Lets see, I've done several Model 700 Barrels.
Strip the rifle.
Strip the boat.
Remove old barrel
True up the face of the reciever
Lap the bolt lugs
Insert the stipped bolt, measure the face of the bolt to the face of the reciever.
Stick the new barrel blank into the lathe.
If not already contoured, couture the barrel to suit you
Find the barrel shank dimensions, and cut the shank.
Thread the barrel shank.
Insert the barrel shank into the action to check for fit. Adjust if necessary.
Chuck the barrel into the preferrerably between centers. Use a steady rest instead of the chuck if possible. (This allows the chamber to fit the bore and not the outside of the barrel)
Take the measurement you got above and add .004 (crush fit).
Chamber the barrel to match, meaning the "go" head space gage sticks out of the chamber using that measurement.
Install the barrel, check to see the bolt closes on the Go gage, Check to make sure it doesnt close on the No Go gage.

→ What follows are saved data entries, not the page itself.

Values estimated by a neural network for possibly hypothetical materials (not first-principles results):

1. BaTaF6 (Fdd2, orthorhombic): ML-r2SCAN meta-GGA pressure coefficient of the band gap dE_g/dP 2 meV/GPa
2. anti-ThCr2Si2-type La2BiO2(101)/monoclinic Pd5B2(100): ML-r²SCAN+rVV10 Φ(La2BiO2) − Φ(Pd5B2) -1.6 eV
3. LaSiF7 (P2_1/m, monoclinic): ML-r2SCAN meta-GGA elastic stiffness constant C13 47 GPa
4. Y2Ge3 (Immm, orthorhombic): ML-r2SCAN meta-GGA dip reflectance 49 %
5. Tl2Ag (Fm-3m): ML-r2SCAN meta-GGA volume per atom 27 Å³ per atom
6. Al3C (Cmcm, orthorhombic): ML-r2SCAN meta-GGA intensity reflection coefficient at 450 nm 54 %
7. Al2Co2In (C2/m, monoclinic): ML-r2SCAN meta-GGA hyperbolic spectral bandwidth Δ(ħω) 0.00 eV
8. InMoBiO6 (P-31c, trigonal): ML-r²SCAN with spin–orbit coupling r2SCAN E_g w/ SOC 1.0 eV
9. Li2ZnAl (Pmm2, orthorhombic): ML-r2SCAN meta-GGA magnetic moment per atom 0.00 Bohr magnetons per atom
10. Pt2AuSi4 (C2/m): ML-r2SCAN meta-GGA LSPR quality factor −ε′/ε″ (λ = 633 nm) 0.1
11. Sc(NF3)Cl3 (P-1, triclinic): ML-r²SCAN+rVV10 frequency of the highest longitudinal optical (LO) mode at the Γ point 1816 cm^-1
12. Mn2Pd2NiRhSn2 (R3m, rhombohedral): ML-r2SCAN meta-GGA magnetic moment per atom 1.13 Bohr magnetons per atom
13. NiPt3Ge4 (P-3m1, trigonal): ML-GGA-PBEsol Young's modulus E 138 GPa
14. LiBaBeO(BO3) (P31c, trigonal): ML-r2SCAN meta-GGA estimated dE_g^dir/d ln V -3.7 eV
15. Pr2Au5Zn5 (Cmmm): ML-r²SCAN+rVV10 minimum plasma frequency 4.0 eV
16. RhPtSn2 (Cmcm): ML-r2SCAN meta-GGA imaginary dielectric function ε_2 (interband only) at 1.25 eV 23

Polish the action and barrel. Polish all the other parts. Toss the barrel and all other parts in the blueing tank.
Clean/oil and put the rifle back together. Again test with the go and no go gages. Test fire the rifle with factory ammo. Test the spent case to see if it fits a case gage.
Mount the Scope, take to the range and sight it in. If you used a good barrel, sighting the rifle in is all the "break in" you need.
Thats the short of it, (though I just wipped that out, so I probably skipped a step or two, maybe got them out of order.
But you get the point. Yeap its easy.
Of course I have thousands of dollars worth of machinery and tooling.
It would be a lot simpler and cheaper to take it to a good gun smith and tell him to re-barrel your rifle.
Edit: Told you I would forget something. The Model 700 barrel shank is has a cut for the bolt to start in the barrel a tad. The barrel shank isnt flush like other rifles.